Last Friday’s unemployment report of 227,000 new jobs added in February was a welcome sign, and the recent economic growth in the United States may show up on the balance sheets of the nation’s biggest banks.

While the financial sector has lagged in terms of recovery relative to other industries, this week’s Fed stress test results are expected to show that banks are now healthy.

The tests attempt to simulate how the nation’s 19 biggest banks would perform in periods of market stress, such as the one experienced in late 2008 after Lehman Brothers’s collapse.
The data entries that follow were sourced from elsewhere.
[HSE06] H4Si3O4 (P21): calculated band gap = 7.3 eV
[r2SCAN+rVV10] Au (R-3c): volume = 18 Å³/atom; vs expt.: Au (Fm-3m): volume 16.96 Å³/atom (diffraction)
[r2SCAN+rVV10] Ca2C3 (#205): density = 2.35 g/cm³, energy above competing phases = 35 meV/atom, cohesive energy = 5.77 eV/atom
[r²SCAN] ZnBe4Te5 (#82): calculated least direct gap = 2.94 eV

Computed values

Crystal; Space group; Case; Functional; Remark; Result; experimental value
LaAgOSe; P4/nmm; -; HSE06; -; "theoretical lowest direct band-gap energy E_dir 2.163 eV; reciprocal of the direction-averaged inverse hole effective mass 0.523 m₀; Hill shear modulus 36.23 GPa; aggregate Young's modulus Y (VRH) 92.97 GPa; elastic modulus C11 143.2 GPa; elastic modulus C12 51.02 GPa"; -
Cs2PbZn2Se4; C2/m; on the lattice of Cs2PbZn2S4; HSE06; -; theoretical lowest direct band-gap energy E_dir 2.155 eV; -
Sr3SSe2; P-3m1; at 2 GPa; M05; -; theoretical lowest direct band-gap energy E_dir 4.833 eV; -
LaLuCo2Si2; Imma; -1.2% uniaxial strain along [100]; r²SCAN+rVV10+SOC; doubtful: the gap is so narrow that the bands may be crossed or inverted; theoretical lowest direct band-gap energy E_dir 0.035 eV; -
CsRbLi2S2; P4mm; -; HSE06; -; theoretical lowest direct band-gap energy E_dir 3.732 eV; -
Sr4SnGeO8; C2/m; -; RS-DDH; -; theoretical lowest direct band-gap energy E_dir 5.455 eV; -
CaSiO3; Cmcm; -; r²SCANh; -; theoretical lowest direct band-gap energy E_dir 5.377 eV; -
LaLu3N2Se2F2; Cm; -; DD-r²SCANH+SOC; -; theoretical lowest direct band-gap energy E_dir 3.264 eV; -
InAl3PSb3; R3m; -3% uniaxial strain along [11-20]; LDA; -; theoretical lowest direct band-gap energy E_dir 0.202 eV; -
zinc blende aluminum monophosphide; F-43m; -; HISS; -; theoretical lowest direct band-gap energy E_dir 4.747 eV; smallest direct gap 3.63 eV (zincblende, 4 K, optical)
3R-tungsten(IV) sulfide; -; +1.5% biaxial strain in the (0001) plane; LDA; -; theoretical lowest direct band-gap energy E_dir 1.756 eV; unstrained WS2 (3R, R3m): smallest direct gap 2.06 eV (77 K, A exciton transition energy, exciton binding not added)
Ca6Ge2O; Fm-3m; -; r²SCANh; -; theoretical lowest direct band-gap energy E_dir 1.010 eV; -
InB3N4; Cm; -0.5% biaxial strain in the (001) plane; HSE06; -; theoretical lowest direct band-gap energy E_dir 1.798 eV; -
Pb7CdTe8; Pmmm; -; r²SCAN+rVV10; -; theoretical lowest direct band-gap energy E_dir 0.978 eV; -
CsRbCaCl4; I4mm; -1.2% biaxial strain in the (001) plane; TASK; -; theoretical lowest direct band-gap energy E_dir 7.473 eV; -
Ag2PdS2; Cmc21; on the lattice of Na2PdS2; HSEsol; -; theoretical lowest direct band-gap energy E_dir 1.464 eV; -
ScSbSeTe2; C2/m; -; HLE17; -; theoretical lowest direct band-gap energy E_dir 1.192 eV; -
TiP2O6F2; P-3m1; -1.5% biaxial strain in the (0001) plane; rVV10; -; theoretical lowest direct band-gap energy E_dir 2.365 eV; -
InGa2AlAs4; P-42m; -; mTASK; -; theoretical lowest direct band-gap energy E_dir 1.586 eV; -
LiAgGa2S4; I-42m; +1.2% biaxial strain in the (001) plane; GW (G0W0@r²SCAN); -; theoretical lowest direct band-gap energy E_dir 2.837 eV; -
SnSi7; Pmm2; on the lattice of GeSi7; GW (G0W0@HSE06); -; theoretical lowest direct band-gap energy E_dir 0.964 eV; -
TaMnCoAl; F-43m; at 3 GPa; GW (G0W0@HSE06); -; theoretical lowest direct band-gap energy E_dir 0.805 eV; -
Zr2SnS5Se; P3m1; at 1 GPa; HSE06+D3(BJ); -; theoretical lowest direct band-gap energy E_dir 1.826 eV; -
MgZnSSe; Pmm2; at 0.5 GPa; DD-r²SCANH; -; theoretical lowest direct band-gap energy E_dir 3.807 eV; -
InGaAlN3; P3m1; at 5 GPa; r²SCANh; -; theoretical lowest direct band-gap energy E_dir 1.957 eV; -
MgCaTe2; P4/mmm; -; HISS; -; "theoretical lowest direct band-gap energy E_dir 1.803 eV; reciprocal of the direction-averaged inverse hole effective mass 0.299 m₀; Hill shear modulus 28.62 GPa; aggregate Young's modulus Y (VRH) 70.72 GPa; elastic modulus C11 81.83 GPa; elastic modulus C12 30.65 GPa"; -
aluminium nitride; R3m; at 5 GPa; r²SCAN0; -; theoretical lowest direct band-gap energy E_dir 6.977 eV; AlN (F-43m): smallest direct gap 5.93 eV (film, spectroscopic ellipsometry)
CaAlSnH; P3m1; -; DSH; -; theoretical lowest direct band-gap energy E_dir 1.577 eV; -
rutile-type magnesium dihydride; -; -; SCAN; -; theoretical lowest direct band-gap energy E_dir 5.255 eV; -
KBaP; F-43m; -; HSE06; -; "theoretical lowest direct band-gap energy E_dir 2.034 eV; Hill shear modulus 13.02 GPa; aggregate Young's modulus Y (VRH) 33.61 GPa; elastic modulus C11 51.71 GPa; elastic modulus C12 14.21 GPa; elastic modulus C44 10.17 GPa"; -
Zn6Te5S; Cm; +2% biaxial strain in the (001) plane, other dimensions held; r²SCAN+D3(BJ)+SOC; -; theoretical lowest direct band-gap energy E_dir 0.802 eV; -
MgHgZn2Se4; R3m; on the lattice of MgHgZn2S4; HSE06; -; theoretical lowest direct band-gap energy E_dir 1.685 eV; -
DFT results

formula & symmetry & functional & remark & computed band gap [eV] & measured \\
\hline
diopside (MgCaSi$_{2}$O$_{6}$) & C2/c & DFT-PBE & - & 5.0 & - \\
Li3ScCl6 & C2/m & hybrid DFT (HSE06) & - & 5.4 & - \\
ordered CaZr$_{0.875}$Ti$_{0.125}$F$_{6}$ & Fm$\bar{3}$m & PBE0 & - & 8.1 & - \\
VMnK$_{2}$F$_{6}$ & Fm$\bar{3}$m & hybrid DFT (HSE06) & - & 3.2 & - \\
rock-salt CaO & Fm$\bar{3}$m & an optimally tuned hybrid & - & 6.4 & band gap 6.9 eV (rocksalt) \\
Mn$_{2}$BaSiP & P4/mmm & DFT (r2SCAN) & - & 0.0 & - \\
TaKO$_{3}$ & Pm$\bar{3}$m & an optimally tuned hybrid with spin-orbit coupling & - & 4.0 & band gap 3.6 eV (powder, diffuse reflectance absorption spectroscopy) \\
NaLaHgF6 & P3 & r²SCAN+rVV10 & - & 4.0 & - \\
body-centered tetragonal Li$_{3}$BN$_{2}$ & - & r²SCANh & - & 4.5 & - \\
CuLaO$_{3}$ & Im$\bar{3}$ & DFT (r2SCAN) & - & 0.3 & - \\
LuLa$_{3}$O$_{4}$Cl$_{4}$ & I4mm & hybrid DFT (HSE06) & - & 5.9 & - \\
PtRb$_{2}$Cl$_{4}$ & P4/mmm & r²SCAN+rVV10 & - & 2.2 & - \\
BeRbP & P4/nmm & r²SCAN+rVV10 & - & 1.4 & - \\
Re$_{2}$ZnO$_{8}$ & P$\bar{3}$m1 & hybrid DFT (HSE06) & - & 5.5 & - \\
MoSiN2S & P3m1 & hybrid DFT (HSE06) & - & 2.5 & - \\
Ba2NdBiO6 & P21/c & DFT-PBE & 4f levels left out & 1.8 & - \\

DFT results

With PBE, we obtain for La3LuSe6 in Pnnm an atomic volume of 28 Å^3/atom. Measurements on it find a volume of 26.68 Å³/atom (193 K, diffraction).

Compound	Space group	Theory	Calculated minimum direct energy gap [eV]
VO	P6_3/mmc	r2SCAN+U	2.16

DFT results

GGA-PBE gives the (010) surface of TiTaAl4 (Amm2) (3.9 Å film) a mean density of states in a window of roughly ±0.2 eV centred on E_F of 0.706 states/eV per atom.
GGA-PBEsol gives NiFe (10-10) (R-3m, #166) (5.7 Å film) a mean density of states in a window of roughly ±0.2 eV centred on E_F of 1.135 states/eV per atom, a spin polarization near E_F of -71.09 % and a largest local spin magnetic moment μ_spin of 2.848 μ_B.
GGA-PBEsol predicts that N-site As (site 2 of 4) in Hf5ZrN6 (P2/m, #10) (1 in 12) has a cell parameter a of 5.619 Å, a unit-cell parameter b of 3.244 Å, a lattice parameter c of 7.927 Å, a mean distance between the dopant and its 6 nearest neighbours of 2.477 Å and a lattice volume change on a per-atom basis of 5.623 %.
PBE+D3(BJ) predicts that Sb substituting for S (site 5 of 5) in Mo4S5Se3 (P3m1) (1 in 15) has a cell parameter a of 3.208 Å, a lattice parameter c of 24.69 Å, a mean distance between the dopant and its 3 nearest neighbours of 2.745 Å and a lattice volume change on a per-atom basis of 0.954 %.
LDA predicts that Co2AgPd (P2/m, #10) (remark: doubtful: it includes the strain energy of another functional's geometry) has a ΔH_mix relative to CoAg (R-3m) and CoPd (R-3m) of 19.32 meV atom⁻¹.
PBE0@PBE gives a neutral Te vacancy (site 2 of 2) in Cd2Zn3S3Te2 (R3m, #160) (30-atom cell) a calculated largest spacing between adjacent energy levels near the Fermi level of 2.225 eV and a calculated occupied-unoccupied gap of 2.225 eV.
GGA-PBE gives CdZnSeTe (11-20) (R3m, #160) (4.3 Å film) a calculated E_g^dir of 2.168 eV.
TPSS predicts that the (110) surface plane of GaSb (gallium antimonide) (4.4 Å film) (remark: doubtful: it includes the strain energy of another functional's geometry) has a specific surface energy of 0.36 J m-2.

For example, some of the test scenarios include a 50 percent decline of the stock market, unemployment rate of 13 percent, and an 8 percent decline in GDP.

In late 2009, similar stress tests done by the Fed showed that banks needed to raise billions of dollars in additional capital.

According to Keefe, Bruyette & Woods (KBW) analyst David Konrad, this year’s stress scenarios are expected to be “significantly more negative than the prior year’s scenarios.”

It is widely believed that banks are looking to raise dividend yields to improve shareholder returns. But a poor showing on the stress test could dampen those hopes and require additional capital raising, which would dilute shareholder value. A good showing will likely mean that more dividends would be approved.

One example is Citigroup Inc., which received a massive bailout in 2008. Citigroup is looking to raise its dividend from 1 cent per share currently.

KBW believes that four U.S. banks are targeting dividend payouts for a yield of greater than 3 percent. Those four include Fifth Third Bancorp, JPMorgan Chase & Co., Huntington Bancshares, Inc., and M&T Bank.

Bank of America Corp. and Morgan Stanley Co. are two of the bank holding companies not expected to raise dividends regardless of the outcome of the stress tests.

Moody’s Investors Service said on Monday that another assumption that could be used is a further 20 percent decline in U.S. housing prices. By its estimation, in this case, the banks with higher concentrations of residential mortgage-related assets would suffer.

Ally Financial, Regions Financial Corp., Bank of America Corp., and SunTrust Mortgage, Inc. “rank among the lowest on capital and profitability metrics,” Moody’s said in a research note. By its estimation, American Express Co., Bank of New York Mellon, and State Street Corp. display the strongest capital bases to withstand market disruption.